Another approach when it comes to saving & investing for children’s futures is a Bare Trust.
Like a Junior ISA, the Bare Trust is in the child’s name and they get full access to it when they turn 18. However, unlike a JISA, money can be used before the child turns 18 provided it’s used for the child’s benefit. This extra flexibility makes it an attractive option when saving up for private school fees or extra-curricular activities like music lessons, sports camps or any other large costs you may incur before they are 18..
While the extra flexibility can be really attractive, a Bare Trust is not as tax efficient as a Junior ISA and you (your child) could be liable to pay income tax or Capital gains tax depending on how much you contribute and how it grows. How much tax you’re liable to pay also depends on a few factors which we’ve tried to summarise for you below. If you’re unsure about your own circumstances then it may make sense to speak to a financial adviser or accountant.
If the money in the Bare Trust has been contributed by the parents, then any income above £100 from the trust (think dividends or interest) is taxed as the parent’s own. This is designed to stop parents using a Bare Trust as a way of increasing their own tax allowances.
The £100 limit is per parent, so providing that both parents have provided separate contributions, the child can receive up to £200 income from the trust each year without paying any tax.
If the money has been gifted from non parents (think grandparents, godparents etc.) then any dividend or interest income from the trust is treated as the child’s own for income tax purposes. If this is the case then the child can use their own personal allowance limit (£12,500 currently for the 2020/21 financial year).
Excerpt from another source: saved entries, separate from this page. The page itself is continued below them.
Simulation summary

1. baddeleyite (ZrO₂), O-site C (C(O)), charge state +2, S = 1, O site with 3 Zr neighbors at 2.09 Å on average, approximate C1 symmetry: PBEsol on HSE06 geometries (remark: this charge is never the stable one; the ground state is unsure) summed spin population Σρ(C) 1.10 electrons, summed spin population Σρ(O) 0.57 electrons, summed spin population Σρ(Zr) 0.33 electrons
2. C (Fd-3m), N on C's site next to interstitial H, charge +1, spin 1/2, about C3v symmetry: DD-PBE0 on HSE06 geometries summed spin population Σρ(C) 0.65 electrons, summed spin population Σρ(H) 0.13 electrons, summed spin population Σρ(N) 0.22 electrons
3. monoclinic HfO₂ (P2₁/c, no. 14), O-site C (C(O)), q = +3, S = 1/2, 3-fold coordinated O site with a mean Hf–O distance of 2.08 Å, approximate C1 symmetry: DD-PBE0 on HSE06 geometries summed spin population Σρ(C) 0.54 electrons, summed spin population Σρ(Hf) 0.17 electrons, summed spin population Σρ(O) 0.29 electrons
4. monoclinic Ga₂O₃, C interstitial (Cᵢ), spin-1/2 center with charge +3, near-Cs symmetry: DD-PBE0 on HSE06 geometries (remark: this charge is never the stable one) summed spin population Σρ(C) 0.58 electrons, summed spin population Σρ(Ga) 0.07 electrons, summed spin population Σρ(O) 0.35 electrons
5. zinc blende Si₀.₅Ge₀.₅, C–H defect pair (C(Si)–Hᵢ), ordered alloy, spin-1/2 defect with charge 0, symmetry close to C_3v: r2SCAN on HSE06 geometries summed spin population Σρ(C) 0.07 electrons, summed spin population Σρ(Ge) 0.61 electrons, summed spin population Σρ(H) 0.12 electrons, summed spin population Σρ(Si) 0.20 electrons
6. 4H-SiC, F–O defect pair (Fᵢ–Oᵢ), polytype 4H, defect charge 0, total spin 1/2, point group close to Cs: PBEsol on HSE06 geometries (remark: this charge is never the stable one) summed spin population Σρ(C) 0.77 electrons, summed spin population Σρ(F) 0.04 electrons, summed spin population Σρ(O) 0.06 electrons, summed spin population Σρ(Si) 0.13 electrons
7. alpha-quartz SiO₂ (P3₂21, no. 154), C–Ge defect pair (C(O)–Ge(Si)), q = -1, S = 1/2, approximately C1 symmetry: PBEsol on HSE06 geometries summed spin population Σρ(C) 0.79 electrons, summed spin population Σρ(Ge) 0.03 electrons, summed spin population Σρ(O) 0.13 electrons, summed spin population Σρ(Si) 0.04 electrons
8. A-La₂O₃, La-site C (C(La)), net charge +3, spin quantum number 1, approx. C1 local symmetry: r2SCAN on HSE06 geometries (remark: a lower, rearranged state exists; not fully relaxed) summed spin population Σρ(C) 0.00 electrons, summed spin population Σρ(La) -0.01 electrons, summed spin population Σρ(O) 2.01 electrons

First-principles data

PET-MAD-S 1.6 (machine-learned potential) gives Zr4S4SeTe3 (R3m, rhombohedral) a c44 of 18.93 GPa, a VRH Poisson's ratio of 0.252, a longitudinal acoustic velocity (polycrystalline average) of 3.770 km s⁻¹, an aggregate shear-wave velocity VS of 2.171 km s⁻¹ and a Debye temperature from elastic constants of 236.7 K.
1. Na6H2TeS (#121): r²SCAN+rVV10 formation energy -0.80 eV per atom
2. YNiSb2 (#129): r²SCAN+rVV10 formation energy -0.77 eV per atom
3. Ba3Ca2Ge3 (I-42m): r2SCAN formation energy -0.62 eV per atom
4. K2ZnOS (Ima2): r2SCAN formation energy -1.34 eV per atom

Bi2Sn2Te5 (P-3m1) (at 300 K) was studied in r2SCAN+rVV10, where its median group velocity of heat-carrying phonons along the direction of highest thermal conductivity equals 0.91 km/s and its κ-weighted median phonon lifetime for transport along the most conductive direction equals 11 ps.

This feature is one of a number that make Bare Trusts really attractive when grandparents are the ones contributing.
Like us, children also have a capital gains tax (CGT) allowance each year. For this financial year (20/21) the allowance is £12,300. So this means your child only ever has to pay tax if they sell the investments and make over £12.3k profit in a single year.
How likely this is to happen really depends on how much you’re saving for them each year and how much you withdraw in a given year. For example, if you contribute £65 a month from the day your child is born and the money grows at 5%, then at the age of 18 you would have contributed just over £14k and the balance of the trust would be just over £25.5k. So even in this scenario, your profit would be less than £12.3k if you sold all the investments at once. If you’re interested in a few more examples of how capital gains tax works, head over to this post.
A Bare Trust is just a legally binding way of registering an investment you’ve made for someone else and is not its own financial product.
While technically speaking anyone can set up a Bare Trust, in order to avoid any potential tax issues, it’s usually best to open one through a professional service who can make a formal declaration of the trust to HMRC.
This is usually done through a solicitor or financial adviser however at Hapi we are working on bringing Bare Trusts to our platform and allowing you to create one without requiring a solicitor or adviser, simplifying the process as much as possible and making Bare Trusts more accessible to parents.
When investing, your capital is at risk and may be going up as well as down which means you may be left with less than your initial investment. This article should not be read as personal financial advice. Individual investors should make their own decisions or seek independent advice. Past performance isn’t an indicator of future performance. Please note that tax treatment depends on the individual circumstances of each client and may be subject to changes in the future.